Anyone in middle class America can retire “early” (before age 65), if they so choose. Would you like to retire early? Oh right, that’s why you’re here. What you need to do is increase how much you’re investing and live below your means. That’s really all you need to be wealthy.
You can calculate when you’ll be able to retire right now by looking at what percentage of your income you’re investing. Just take the amount you’re investing every year and divide it by your yearly income. So if you’re investing $5,000 every year and you make $50,000 a year income, your ratio is 5000 / 50000 = .1, or 10%. Congratulations, you’ll be able to retire in roughly 51 years at this rate (refer to the table below).
In fact, there is a formula that translates the percentage you’re investing into a retirement date.

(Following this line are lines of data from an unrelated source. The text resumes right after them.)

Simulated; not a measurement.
{"formula": "AgCoRhF6", "space_group": "P312", "property": "dielectric response", "method": {"name": "r²SCAN+U (U = 2.3 eV on Co) finite displacements for the vibrations and the Born charges, by forces and Berry phases, and HSE06 perturbation theory for the electronic permittivity, at 0 K, in its magnetic order", "program": "dft", "known_error": "In our tests of this method on magnetic insulators in which HSE06 gave a value, most of them with a U, the electronic permittivity was typically 5% from the measured one (12 crystals, whose mean errors reached 10%), and the static one typically 7% (15, many measured at room temperature, whose mean errors reached 21%)."}, "notes": ["Perturbation theory here doesn't take r²SCAN with spin, so the electronic permittivity is HSE06's, on the same structure.", "The indices and the reflectance, at normal incidence, hold well below the gap and above the vibrations, and the polarisability is by Clausius and Mossotti's relation. A single permittivity is a mean over directions, and the single index and the reflectance follow from the mean electronic permittivity. The principal indices are listed lowest first, and the birefringence is their spread.", "Tensors have x along a and y in the plane of a and b, and a Born tensor is that of the atom at its site's listed position, with a row for each direction of the field.", "The listed frequencies are harmonic, at Γ and transverse, with each degenerate set given once. Stability away from Γ wasn't calculated.", "The static permittivity is for a cell that keeps its shape, so it leaves out any part from a piezoelectric strain.", "The remaining notes are on the crystal's structure and ground state.", "In our tests on five chlorides and bromides, the gap in r²SCAN with a U was up to 1.5 eV too narrow. We have tested no fluoride, whose gap may be several eV too narrow.", "r²SCAN+U can choose the wrong magnetic order, or give one to a crystal that really has none."], "caution": "The crystal's structure or ground state is in some doubt; see the notes after the results.", "structure": {"cell": {"a": 5.348, "c": 5.122}, "sites": [["Ag", "1a", 0, 0, 0], ["Co", "1d", "1/3", "2/3", 0.5], ["Rh", "1f", "2/3", "1/3", 0.5], ["F", "6l", 0.3605, 0.0088, 0.7062]], "relaxed_in": "r²SCAN+U (U = 2.3 eV on Co)", "starting_structure": "a calculated one from the Alexandria database"}, "values": {"static_permittivity": 5.35, "electronic_permittivity": 2.66, "ionic_permittivity": 2.69, "refractive_index": 1.63, "principal_refractive_indices": [1.577, 1.658, 1.658], "birefringence": 0.08, "reflectance_below_the_gap": 0.058, "electronic_polarisability_Å3_per_formula_unit": 10.8, "static_permittivity_tensor": [[5.43, 0, 0], [0, 5.43, 0], [0, 0, 5.19]], "electronic_permittivity_tensor": [[2.75, 0, 0], [0, 2.75, 0], [0, 0, 2.49]], "born_charges_e": [{"site": "Ag", "mean": 1.4, "tensor": [[1.31, 0, 0], [0, 1.31, 0], [0, 0, 1.58]]}, {"site": "Co", "mean": 2.2, "tensor": [[2.55, 0, 0], [0, 2.55, 0], [0, 0, 1.5]]}, {"site": "Rh", "mean": 2.65, "tensor": [[2.99, 0, 0], [0, 2.99, 0], [0, 0, 1.98]]}, {"site": "F", "mean": -1.04, "tensor": [[-0.75, -0.29, 0.38], [-0.2, -1.53, 0.25], [0.38, 0.31, -0.84]]}], "infrared_active_frequencies_cm-1": [83, 97, 140, 150, 199, 199, 240, 291, 318, 375, 472, 482, 498], "permittivity_that_each_adds": [0.65, 0.65, 0.0, 0.01, 0.04, 0.1, 0.15, 0.01, 0.05, 0.38, 0.07, 0.42, 0.17], "other_optical_frequencies_cm-1": [219, 407, 501], "highest_polar_longitudinal_frequency_cm-1": 557}, "ground_state": {"method": "r²SCAN+U", "program": "dft", "energy_above_hull_meV_per_atom": 24, "magnetic_order": "ferromagnetic", "kind_of_order_is_decided_in_this_method": false}, "notes_on_the_results": {"notes": ["Of the 2.69 that the ions add to the mean permittivity, 0.65 comes from the vibration at 83 cm⁻¹ (kinetic energy 42% F, 40% Ag and 14% Rh), 0.65 from that at 97 cm⁻¹ (70% Ag, 15% F and 11% Rh) and 0.42 from that at 482 cm⁻¹ (71% F and 29% Rh). The polar vibrations' mean frequency, weighted by what each adds and taken over inverse squares, is 124 cm⁻¹.", "The lowest optical vibration's kinetic energy is 42% F, 40% Ag and 14% Rh, and the highest one's 100% F.", "For comparison, the crystal was relaxed again and calculated wholly in PBEsol, with a U of 3.32 eV on Co. Its volume there is 0.9% smaller. Its gap on the k-mesh is then 1.62 eV. That gives a mean electronic permittivity of 3.49 and a static one of 6.29, with the lowest vibration at 87 cm⁻¹. That relaxation, and any run in PBEsol with phonons or Berry phases, count in this record's times, but not in its values.", "The remaining notes are on the crystal's structure and ground state.", "The magnetic order is undecided, since the lowest states are too close to rank with confidence."]}, "run_times": {"this_property": ["r²SCAN+U finite-difference Γ-point phonons with their ground state (9 atoms, 150 k-points, spin-polarised): 1.7 min on 16 vCPUs (AMD EPYC).", "r²SCAN+U single point with Berry-phase polarisation (9 atoms, 6×6×6 k-mesh, spin-polarised): 21 s on 4 vCPUs (AMD EPYC).", "r²SCAN+U single point with Berry-phase polarisation, 9 runs (9 atoms, 6×6×6 k-mesh, spin-polarised): 11 to 24 s each on 16 vCPUs (AMD EPYC), summing to 2.7 min.", "HSE06 single point (9 atoms, 4×4×4 k-mesh, spin-polarised): 51 s on 16 vCPUs (AMD EPYC).", "HSE06 DFPT permittivity and Born charges with their ground state (9 atoms, 4×4×4 k-mesh, further k-points of its own for the field's response, spin-polarised): 1.9 min on 32 vCPUs (AMD EPYC).", "PBEsol+U single point, 5 runs (9 atoms, spin-polarised): from 7 s (4×4×4 k-mesh, light settings) to 24 s (392 k-points) on 4 vCPUs (AMD EPYC), summing to 55 s.", "PBEsol+U search for the lowest filling of the orbitals, 2 runs (9 atoms, 3×3×3 k-mesh, spin-polarised, light settings): 5 to 17 s each on 4 vCPUs (AMD EPYC).", "PBEsol+U relaxation (9 atoms, 81 k-points, spin-polarised, 5 steps): 14 s on 4 vCPUs (AMD EPYC).", "PBEsol+U single point with band energies, 3 runs (9 atoms, 392 k-points, spin-polarised): from 20 s (bands at 26 k-points) to 28 s (bands at 67 k-points) on 4 vCPUs (AMD EPYC), summing to 70 s.", "PBEsol+U DFPT Γ-point phonons, permittivity and Born charges with their ground state (9 atoms, 150 k-points, 6×6×6 k-mesh for the field's response in a reduced basis, 800-point k-mesh for the sum of the electric susceptibility, spin-polarised): 5.6 min on 16 vCPUs (AMD EPYC).", "Together these used 4.1 vCPU-hours."]}}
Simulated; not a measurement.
{"formula": "Al5As3S3", "space_group": "Pmm2", "property": "point defect", "of": {"defect": "N on S's site", "site": ["S", "2h", 0.5, 0.3367, 0.2687]}, "method": {"name": "HSE06 supercell at one k-point, with the atoms held where r²SCAN left them after a search in PBEsol, and corrected for its size", "program": "VASP 6.6.1, with our DFT code for the band gap and the permittivities, and pydefect 0.10.1 for the correction", "known_error": "Only two deep acceptors' levels were checked, which were 0.06 and 0.13 eV deeper than measured; it binds localised holes less deeply than our study in r²SCAN, by up to 2 eV in the widest gaps."}, "notes": ["Charges from +1 to −1 were calculated, in a supercell of 55 atoms whose images lie 9.6 Å apart. There, at one mean-value k-point, away from Γ, VASP relaxed eleven defect structures with PBEsol, and then, with r²SCAN, the best at each charge that the defect held. A relaxation stops, often at its first step in the second functional, once it is predicted to gain under 4 meV more in the first or 8 meV in the second, and that gain is counted. One that runs out of steps may have up to 50 meV left. The size correction (after Kumagai and Oba) uses a static permittivity of 8.0 to 9.6 by axis. Of two sites it is on the one that is lowest at a charge of −1, by 1.41 eV in PBEsol. Its other charges were started only there, and on another site its levels may differ.", "Only the nearest neighbours are listed, so longer bonds may be left out.", "The remaining notes are on the crystal's structure and ground state.", "The gap in r²SCAN is typically 20 to 30% too narrow, by our tests."], "caution": "Some of these results are doubtful; see the notes after them.", "structure": {"cell": {"a": 3.878, "b": 11.617, "c": 5.583}, "sites": [["Al", "1a", 0, 0, 0], ["Al", "2g", 0, 0.3462, 0.0311], ["Al", "2h", 0.5, 0.1755, 0.5045], ["As", "1c", 0.5, 0, 0.2621], ["As", "2g", 0, 0.178, 0.7641], ["S", "1b", 0, 0.5, 0.8066], ["S", "2h", 0.5, 0.3367, 0.2687]], "relaxed_in": "r²SCAN", "starting_structure": "a calculated one, made by putting other elements into a structure from the Materials Project or the Crystallography Open Database and relaxing it with the learned potential PET-OMat"}, "values": {"host_band_gap_eV": 2.31, "stable_charges": [0, -1], "further_charges_may_be_stable": true, "transition_levels": [{"charges": "0/-1", "above_valence_band_eV": null, "below_conduction_band_eV": null}]}, "ground_state": {"method": "r²SCAN", "program": "our DFT code", "energy_above_hull_meV_per_atom": 25, "magnetic_order": "none"}, "notes_on_the_results": {"notes": ["VASP then ran HSE06 on two of the defect's structures and on the perfect cell, with the atoms held. Those are the states that were stable in r²SCAN or might become so, and the hybrid hasn't tested any other charge. The valence-band top is the perfect cell's highest level, moved by r²SCAN's step from its k-point to the true top, and the gap of 2.3 eV is HSE06's by our DFT code.", "As the Fermi level rises through the gap, the defect's charge goes from 0 to −1. (0/−1) isn't settled: at a charge of 0, the study in r²SCAN, with self-interaction taken out, traps its hole, and the hybrid binds it less than that study does, and by under 0.6 eV if at all, on a structure from that study. It isn't known whether the defect can turn positive.", "Counting from the valence-band top, the study from r²SCAN's energies, in the same gap, has (0/−1) at 0.64 eV. That study's energy at a charge of 0 isn't plain r²SCAN's, whose self-interaction tends to spread a carrier. The trapped hole's energy is taken from its orbital, as calculated in the same structure without that carrier.", "At a charge of −1, it has 3 Al at 1.84 Å, where S had 3 Al at 2.29 to 2.35 Å, and lies 0.5 Å off the site.", "With self-interaction taken out, the study in r²SCAN traps a hole 0.64 eV from the valence-band top, at a charge of 0. Methods can differ by half an eV or more on such a carrier, even on one structure.", "These further numbers aren't settled. A state at a charge of 0 isn't counted, since a carrier is bound less than in r²SCAN with its self-interaction taken out. If it is counted, then by HSE06's own states, at 0 and −1, (0/−1) lies 0.21 eV above the valence-band top.", "No starting structure put a second hole into the first one's distortion, so a state with two may lie lower than any here, which would deepen its level or add one."]}, "run_times": {"this_property": ["Our DFT code, r²SCAN single point (11 atoms, 32 k-points): 7 s on 4 vCPUs (AMD EPYC).", "Our DFT code, HSE06 single point with band energies (11 atoms, 32 k-points, bands at 4 k-points): 83 s on 16 vCPUs (AMD EPYC).", "Our DFT code, r²SCAN single point with band energies (11 atoms, 72 k-points, bands at 4 k-points): 14 s on 4 vCPUs (AMD EPYC).", "Our DFT code, r²SCAN DFPT Γ-point phonons, permittivity and Born charges with their ground state (11 atoms, 64 k-points, further k-points of its own for the field's response): 47 s on 16 vCPUs (AMD EPYC).", "pydefect, finite-size charge corrections, 16 runs: 2 to 4 s each on 4 vCPUs, summing to 39 s.", "Its runs, timed or not, include those on the perfect crystal, and the semilocal search for the defect's structures."]}}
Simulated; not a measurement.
{"formula": "RbTlFeBr4", "space_group": "P2_1", "property": "relaxed structure and formation energy", "method": {"name": "r²SCAN+U+rVV10 (U = 2.5 eV on Fe)", "program": "our DFT code", "known_error": "On oxides and halides with a U in our tests, it missed measured formation enthalpies by 0.03 eV per atom and volumes by 2% on average. Its competing phases and elements may have used any of our builds. Put on one zero, their energies agreed within 0.13 meV per atom in nine of ten, but about one magnetic run in fifty ended in another state."}, "notes": ["A learned potential took the relaxation's first steps, and DFT finished it. No distortion of lower symmetry was looked for, except any that an order of spins or orbitals brings, so the crystal may be unstable against one.", "The values with spin–orbit coupling rest on a further run, with no atom moved and the spins started along c. All the others leave it out. In our tests on six compounds, our DFT code and VASP differed by 0.01 eV per atom on average in the coupling's effect on the formation energy.", "The hull is built from a list of measured and predicted phases of these elements, in the same method. Most of those were relaxed by a learned potential and then loosely by DFT, which in a few left the potential's cell as it was.", "The energies of the metals with a U, and of O₂, F₂ and Cl₂, each have a shift that is fitted to measured formation enthalpies.", "A label such as Br1 counts that element's sites, in the structure's order.", "The formation energy is relative to bcc Rb, hcp Tl, Fe's fitted energy and solid Br₂.", "Our list of phases has no other structure of this formula, so none was compared.", "In our tests on five chlorides and bromides, the gap in r²SCAN with a U was up to 1.5 eV too narrow.", "r²SCAN+U+rVV10 can choose the wrong magnetic order, or give one to a crystal that really has none.", "With a U, an order of the d orbitals can distort a crystal far more than it really does."], "caution": "Some of these results are doubtful; see the notes after them.", "structure": {"cell": {"a": 7.162, "b": 7.388, "c": 9.417, "beta": 109.73}, "sites": [["Rb", "2a", 0.1995, 0, 0.0388], ["Tl", "2a", 0.2795, 0.0029, 0.578], ["Fe", "2a", 0.2145, 0.4933, 0.7818], ["Br", "2a", 0.0166, 0.2509, 0.2826], ["Br", "2a", 0.0237, 0.74, 0.2892], ["Br", "2a", 0.3678, 0.4973, 0.0583], ["Br", "2a", 0.4257, 0.4746, 0.6284]], "relaxed_in": "r²SCAN+U+rVV10 (U = 2.5 eV on Fe)", "before_relaxation": {"source": "a calculated one from the Alexandria database", "space_group": "P2_1/m", "cell": {"a": 7.534, "b": 7.581, "c": 9.526, "beta": 108.19}, "sites": [["Rb", "2e", 0.2137, 0.25, 0.0453], ["Tl", "2e", 0.2656, 0.25, 0.5634], ["Fe", "2e", 0.7816, 0.25, 0.2129], ["Br", "2e", 0.5796, 0.25, 0.3676], ["Br", "2e", 0.6289, 0.25, 0.947], ["Br", "4f", 0.0014, 0.5003, 0.7218]]}}, "values": {"formation_energy_eV_per_atom": -1.188, "energy_above_hull_meV_per_atom": 35, "band_gap_eV": 2.77, "gap_is_direct": false, "least_direct_gap_eV": 2.83, "density_g_per_cm3": 4.71, "volume_Å3_per_atom": 33.5, "magnetic_order": "antiferromagnetic", "kind_of_order_is_decided_in_this_method": true, "net_moment_μB_per_formula_unit": 0.0, "formation_energy_with_spin_orbit_eV_per_atom": -1.16, "band_gap_with_spin_orbit_eV": 2.73, "dimensions_of_bonding": 3, "is_polar": true, "nearest_neighbours_Å": {"Fe–Br": 2.42, "Tl–Br": 3.32, "Rb–Br": 3.37}, "neighbours": {"Rb": "9 Br at 3.37 to 3.89 Å and 2 Fe at 3.88 and 3.96 Å", "Tl": "7 Br at 3.32 to 3.62 Å [1 more Br at 4.03 Å]", "Fe": "4 Br (1 at 2.42, 2 at 2.46 and 1 at 2.47 Å) [FeBr₄ tetrahedron, angles 100 to 119°]", "Br1 and Br2": "1 Fe at 2.46 to 2.47 Å, 2 Tl at 3.33 to 3.40 Å and 2 Rb at 3.43 to 3.58 Å", "Br3": "1 Fe at 2.46 Å, 1 Tl at 3.50 Å and 4 Rb (1 at 3.52, 2 at 3.85 and 1 at 3.89 Å)", "Br4": "1 Fe at 2.42 Å, 2 Tl at 3.32 and 3.62 Å and 1 Rb at 3.37 Å"}, "shortest_distances_of_other_pairs_Å": {"Tl–Fe": 3.99}, "lowest_mixture_of_other_formulas": [{"formula": "RbFeBr3", "space_group": "P6_3/mmc", "share_of_atoms": 0.714, "formation_energy_eV_per_atom": -1.331, "structure_is_by_analogy": true}, {"formula": "TlBr", "space_group": "Pm-3m", "share_of_atoms": 0.286, "formation_energy_eV_per_atom": -0.954, "structure_is_from": "the Materials Project"}], "energy_above_that_mixture_meV_per_atom": 35}, "notes_on_the_results": {"notes": ["The lowest orders that were compared lie within 1 meV per magnetic atom of each other, so in this method the crystal would order only below about 10 K, if at all, unless other pairs of spins couple more strongly.", "The crystal's relaxation began in space group P2_1/m with 14 atoms in the primitive cell, and didn't keep that symmetry.", "Through its 7 Br, Tl shares edges with 2 Tl and 2 Fe, and corners with 2 Tl and 3 Fe. Through its 4 Br, Fe shares edges with 2 Tl, and corners with 3 Tl. That count leaves out Rb.", "Occupations of the d shells' natural orbitals, out of 1 for each spin, with U = 2.5 eV on Fe: Fe, majority 1.00 × 5 and minority 0.99, 0.11 × 2, 0.07, 0.05.", "The electrons with a U may settle in several states, and this is the lowest that a search found in this cell. The orbitals with a U have less symmetry than the starting structure, and the atoms were free to follow.", "The band gap is indirect, from the zone-boundary point k = (0.5, 0.5, −0.5) to the zone-boundary point k = (0, 0.5, 0.5). The least direct gap lies at the zone-boundary point k = (0.5, 0.5, −0.5). Here k is in the reciprocal axes of the conventional cell."]}, "run_times": {"relaxation_and_ground_state": ["The learned potential PET-OMat, first guess at the structure, which DFT may not use (14 atoms): 9 s on 4 vCPUs (Intel Xeon).", "Our DFT code, r²SCAN+U+rVV10 single point, 13 runs (spin-polarised): from 5 s (14 atoms, 3×3×3 k-mesh) to 31 s (28 atoms, 12 k-points, light settings) on 16 vCPUs, summing to 4.0 min.", "Our DFT code, r²SCAN+U+rVV10 single point, 7 runs (14 atoms, 24 k-points): from 21 s (light settings) to 57 s (spin-polarised) on 4 vCPUs (Intel Xeon), summing to 5.3 min.", "Our DFT code, r²SCAN+U+rVV10 search for the lowest filling of the orbitals, 3 runs (14 atoms, 6 k-points, spin-polarised, light settings): 72 s to 6.5 min each on 4 vCPUs (Intel Xeon), summing to 14 min.", "Our DFT code, r²SCAN+U+rVV10 relaxation, 5 runs (14 atoms, spin-polarised): from 14 s (24 k-points, 2 steps) to 99 s (90 k-points, 2 steps) on 16 vCPUs (Intel Xeon), summing to 4.3 min.", "Our DFT code, r²SCAN+U+rVV10 single point with band energies, 4 runs (14 atoms, spin-polarised): from 25 s (90 k-points, bands at 51 k-points) to 37 s (18 k-points, bands at 18 k-points) on 16 vCPUs, summing to 2.0 min.", "Our DFT code, r²SCAN+U+rVV10+SOC single point with band energies (14 atoms, 18 k-points, bands at 18 k-points): 51 s on 16 vCPUs (Intel Xeon).", "Together these used 4.3 vCPU-hours."]}}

The Shockingly Simple Math Behind Early Retirement
|Investing Rate (Percent)||Working Years Until Retirement|
The article written by Mr Money Mustache was one of his most popular ever written – it’s been referenced and redone many times. I’ll summarize it here for you. When you invest money it makes more money for you. To retire, you need the amount you have invested to earn enough for you to live off of (passive income). Investing creates passive income, passive income creates money, you live off of a certain amount of money, and once your passive income creates the amount of money you need to live, then you can retire. Thus there is a magic ratio of what percentage of your income you invest and how long it will take you to retire. It’s easy to see if you think about it. If you invest 0% of your income then you’ll never be able to retire. If you invest 100% of your income then you’re already living for free somehow and you can retire right away. If you invest 15% of your income then you’ll have to work about 43 years before all of the money you’ve invested will create enough passive income to cover your living expenses. If you invest more than 15%, then you can retire sooner.
It really is that simple. I can hear some people saying “Pffft. Yeah right. Details?” Ok, if you don’t believe simple we can complicate it a bit. Assumptions: Investments go into stocks (index funds) and you get a 5% annual return (this is conservative and is inflation-adjusted, normally 7% is assumed, see here, here, and here). You can withdraw money from your investments at a rate of 4% forever, without depleting your investments (see here, here, here, and here). Therefore, to replace any given income, you need 4% of your investments to cover the income you want. For example, if you want $50,000 to live off of every year, then you’ll need $1.25 million invested before retiring, because 1,250,000 * .04 = 50,000 (or 50,000 / 0.04 = 1,250,000) . Please go verify these assumptions on your own and by using the links I’ve provided in the text above – you’ll find that they’re conservative.
Notes, Details, Another Example
The stock market is unpredictable and although the average has always been 7% or better, 7% has never been the actual return that people see – stocks are volatile.
The average return of 7% already includes inflation, so the actual average return is higher and the dollar amount increases you’ll see from investing would theoretically be higher.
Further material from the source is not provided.